All these were warning signs, no more; we do not suggest that deletion of the reversion provision, or notice of the Massachusetts suit, or even the award of some relief for the information class, were per se requirements of an acceptable settlement. A reversion provision might encourage a more generous settlement offer. Notice of a pending suit that might offer only remote prospects of success might confuse class members and precipitate imprudent opting out. Even the denial of all relief to the information class might be justified if careful scrutiny indicated that the class had no realistic prospect of sufficient success to enable an actual distribution to the class members. But these were matters to be considered, not assumed. The last is the most important, especially in view of the fact that the information class did not have separate counsel. In Reynolds v. Beneficial National Bank, supra, 288 F.3d at 284-85, we emphasized the district judge's duty in a class action settlement situation to estimate the litigation value of the claims of the class and determine whether the settlement is a reasonable approximation of that value. Id.; see also Mars Steel Corp. v. Continental Illinois National Bank & Trust Co., 834 F.2d 677, 682 (7th Cir.1987); In re General Motors Corp. Engine Interchange Litigation, supra, 594 F.2d at 1132 n. 44; In re General Motors Corp. Pick-Up Truck Fuel Tank Products Liability Litigation, supra, 55 F.3d at 806; In re Traffic Executive Association-Eastern Railroads, 627 F.2d 631, 633 (2d Cir.1980). The district judge in this case made no estimate of the value of the legal claims of the information-sharing class.
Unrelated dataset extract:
PBEsol predicts that In3GaSc2N6 (space group Cm) ((100) biaxial strain, ε = -3%) has a volume of 11.4 Å³ per atom. BLYP gives Ni3Cr (space group I4/mmm) (at 6 GPa) a magnetic moment per atom of 0.33 μB/atom. r2SCAN gives SrMn2As2 (space group P-3m1) (remark: not the ground state) a density of electronic states g(E) within roughly 0.2 eV on either side of the Fermi level of 0.793 states/eV per atom, a spin polarization near the Fermi level of -37.78 % and a highest spin moment of any atom of 3.201 μB. In experiments on SrMn2As2 (trigonal CaAl2Si2-type, P-3m1), the ordered moment is 3.6 μB (for Mn, neutron diffraction). PBEsol gives ordered Mg0.5Zn0.5O (space group R-3m) a relative energy E_rel (reference: P-6m2 structure) of -6.54 meV per atom. rSCAN predicts that Ta2Hf3 (space group P3m1) (remark: doubtful: it includes the strain energy of another functional's geometry) has an E_f of 0.23 eV/atom. PET-MAD-S 1.6 (machine-learned potential) predicts that Hg3Mg2SeTe4 (space group Imm2) (remark: without LO-TO splitting) has a highest Γ-point phonon frequency of 270 1/cm. PBE predicts that beta′-ZnAg (space group Pm-3m) has a density of electronic states g(E) within roughly 0.2 eV on either side of the Fermi level of 0.250 states/eV per atom, an average v_F of 14.02 10⁵ m/s, a G_VRH of 22.88 GPa, an E_VRH of 63.41 GPa, a stiffness matrix element C11 of 98.96 GPa and a stiffness matrix element C12 of 89.07 GPa. As measured, it has a C11 of 101.9 GPa (ultrasonic pulse-echo data of Matsuo 1980). PBEsol gives AlCuCoTi (space group P4mm) (ε_[100] = +1%, uniaxial) a volume of 12.7 Å³ per atom. r2SCAN predicts that BaWO3 (space group Pm-3m) has an incompressibility of 206 GPa. HSE06 predicts that zincblende Si0.5Ge0.5 has a calculated band gap E_g of 1.19 eV. In the lab, Si0.5Ge0.5 (alloy, amorphous) shows an optical gap of 1.45 eV (film, hydrogenated a-Si,Ge:H, about 50 at.% Ge, glow discharge, Tauc plot). PBEsol predicts that ordered In0.2Ga0.8As (space group R3m) has a volume of 24.4 Å³ per atom. LDA predicts that Sn3Si2C (space group I-4m2) (remark: without LO-TO splitting) has a highest Γ-point phonon frequency of 470 1/cm. PBE predicts that yttrium orthotantalate (space group P21) ((010) biaxial strain, ε = +0.5%) has a longest Ta–X distance (X = first-shell neighbor) of 2.191 Å and a lattice strain Δd/d_0 of the (010) planes of -0.356 %. PBEsol gives BiPtLu (space group P4/nmm) a volume of 25.2 Å³ per atom. PBE predicts that RuGeS4 (space group Cmmm) (at 2.5 GPa) has a density of electronic states g(E) within roughly 0.2 eV on either side of the Fermi level of 0.514 states/eV per atom. PBEsol gives PdCo8Fe3 (space group P2/m) a volume of 11.0 Å³ per atom. LDA predicts that tungsten(IV) oxide (space group Fm-3m) (at 6 GPa) has a density of electronic states g(E) within roughly 0.2 eV on either side of the Fermi level of 1.364 states/eV per atom and an average v_F of 2.196 10⁵ m/s. LDA gives BiPSTe2 (space group R3m) a G_VRH of 25.63 GPa, an E_VRH of 63.91 GPa, a stiffness matrix element C11 of 100.1 GPa, a stiffness matrix element C12 of 27.53 GPa, a stiffness matrix element C13 of 26.35 GPa and a stiffness matrix element C33 of 45.45 GPa. PBE gives GaInPAs (space group Pmn21) ((001) biaxial strain, ε = -1%) a longest As–X distance (X = first-shell neighbor) of 2.663 Å and a lattice strain Δd/d_0 of the (001) planes of 0.942 %. PBE predicts that NbHfO4 (space group Pc) has an E_f of -2.91 eV/atom. PET-OMat-S (machine-learned potential) gives Ga3PAs2 (space group Pmm2) (+3% (100) biaxial strain, out-of-plane dimension fixed) an elastic strain energy of 18.91 meV per atom and an average in-plane normal stress (+ tensile, − compressive) of 4.153 GPa. vdW-DF-C09 gives HfZrW2Mo2 (space group Imm2) a volume of 18.0 Å³ per atom. LDA gives lead zirconate titanate 50/50 (space group Pmm2) (remark: doubtful: it includes the strain energy of another functional's geometry) an E_f of -2.74 eV/atom. PW91 gives AlInAsSb (space group P3m1) (remark: doubtful) a stiffness matrix element C44 of 20.44 GPa, a VRH Poisson's ratio of 0.287, an empirical-model Hv of 3.691 GPa, a v_L (polycrystal) of 4.190 km s⁻¹, a polycrystalline transverse sound velocity of 2.290 km s⁻¹ and a Θ_D (elastic) of 244.3 K.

So the settlement cannot stand. But we disagree with the objectors that the members of the information-sharing class are entitled to individual notice. Such notice is preferable to newspaper or other collective notice but it was impossible here because Fleet has no record of those customers whose financial information it gave the telemarketers but who did not buy anything from the latter. (Those who did buy, the members of the telemarketing class, received individual notice.) Maybe Fleet should have such a record, but it doesn't and so individual notice is impossible. Nor could it have enclosed a notice with the monthly statements that it sends all its mortgage customers (necessarily including the members of the information class, or at least members current as of the date the notice would have been mailed), because it sold its mortgage business before it was ordered to notify the class.


When individual notice is infeasible, notice by publication in a newspaper of national circulation (here USA Weekend, a magazine that is included in hundreds of Sunday newspapers) is an acceptable substitute. Fed.R.Civ.P. 23(c)(2); Mullane v. Central Hanover Bank & Trust Co., 339 U.S. 306, 317, 70 S.Ct. 652, 94 L.Ed. 865 (1950); In re Agent Orange Product Liability Litigation, 818 F.2d 145, 167-69 (2d Cir.1987); Montelongo v. Meese, 803 F.2d 1341, 1351-52 (5th Cir.1986). Something is better than nothing. But in this age of electronic communications, newspaper notice alone is not always an adequate alternative to individual notice. (See Brian Walters, "`Best Notice Practicable' in the Twenty-First Century," 2003 UCLA J.L. & Tech. 4, discussing N.D. Cal. Civ. L.R. 23-2, which requires that notice of securities class actions be posted to an online clearinghouse maintained by Stanford Law School.) The World Wide Web is an increasingly important method of communication, and, of particular pertinence here, an increasingly important substitute for newspapers. Although Fleet did not post a notice on its own website, a firm that was hired to administer the settlement maintained a website with details of the case, and so far as appears that was an acceptable substitute.


The question of the adequacy of the notice is separate from whether the settlement should have been approved. It should not have been, given what was before the district judge. The judgment is therefore reversed and the case is remanded for further proceedings consistent with this opinion. Circuit Rule 36 shall apply on remand.